Small boat from the U.S. Coast Guard Cutter Alder approaches the Royal Danish navy ship HMDS Knud Rasmussen for crew exchange as part of Operation Nanook, conducted each year in the Canadian Arctic to expand international ability to respond to emergencies in the Arctic. August 2010 (Photo courtesy U.S. Coast Guard)
Naval forces should prepare for new mission requirements due to the opening of international and territorial waters in the Arctic Ocean as the sea ice continues to decrease, says Bob Freeman of the Office of the Oceanographer of the Navy Public Affairs, commenting on the report, “National Security Implications of Climate Change for U.S. Naval Forces.”

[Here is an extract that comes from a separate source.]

Calculations on an O atom (neighbours In at 2.10 Å (which has 5 O), In at 2.12 Å (5 O), In at 2.13 Å (5 O); 2.85 Å from the defect) at an O vacancy (charge +2; the missing O was bonded to 1 In, 1 Ga and 1 Zn; nearest metals Zn at 2.3 Å, In at 2.6 Å, Ga at 2.7 Å, Zn at 3.2 Å and In at 3.4 Å) in non-crystalline InGaZnO₄ (spectrum broadened by 1 eV, photon energies calibrated using the experimental ZnO peak) with LAK with a full core hole on r²SCAN geometries (remark: such values missed their lab check; a learned potential made the glass) yield an onset of the O K-edge absorption (where the cross-section reaches 0.25 Mb) of 531.16 eV, a centroid of the O K-edge absorption (over 528 to 548 eV) of 538.28 eV, a peak energy of the O K-edge absorption (1st of 3 peaks) of 532.7 eV, a peak energy of the O K-edge absorption (2nd of 3 peaks) of 539.8 eV and a peak energy of the O K-edge absorption (3rd of 3 peaks) of 543.0 eV.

“It identifies the Arctic as a place where “recent climate change may have the most immediate and obvious implications for maritime operations,” he said.
The recommendations include increasing Arctic operations and training for the Navy and Marine Corps; engaging the Joint Chiefs of Staff to ensure the most effective command structure with respect to the Arctic; and supporting U.S. Coast Guard initiatives to define future icebreaker requirements.
Opening of the Arctic Ocean will present increased technical challenges to naval forces, the report says, recommending increased research and development efforts to address operational shortfalls and “increase priority for extending modern navigation, communications, and charting coverage to include the Arctic region.”
Polar bears approach the fast attack submarine USS Honolulu while surfaced 280 miles from the North Pole. (Photo courtesy U.S. Navy)
Increased humanitarian assistance and disaster response missions related to the changing climate are likely to be required, Freeman explained. The report cites amplified stress on vulnerable nations due to “more severe or frequent droughts, floods, storms, and other events with negative consequences for food and water supplies, possibly leading to even greater stress on the expanded human population.”
These same challenges will impact U.S. allies and their militaries, said Freeman. Since no single nation can be fully prepared to respond to all climate contingencies, the report recommends fostering enhanced partnerships with “long-standing allies and non-traditional partners alike.”
The report suggests strengthening NATO, saying “developing climate change response capabilities within the NATO alliance could strengthen global climate change response capabilities and the alliance itself.”
Rising sea levels and increased storm surges will affect naval coastal installations, and the report suggests naval forces should carefully assess facility vulnerabilities and consider potential risks when renovating existing or planning future infrastructure.
The study supports investment for additional research and development, particularly contributions to a global ocean observing system and the development of climate forecasting models that incorporate data from land, ocean, atmosphere and ice, to provide reliable predictions decades out.
The authors of the report commended both the Navy’s Task Force Climate Change and Task Force Energy for providing strong leadership on these issues across the Navy and the Department of Defense, saying, “both task forces are well positioned in capability and credibility to continue their strong contributions.”
“The findings and recommendations of this study will help ensure that U.S. naval forces are able to adapt to a changing climate and fulfill any mission assigned by the president throughout this century,” said Titley. “It’s all about being ready in tomorrow’s world.”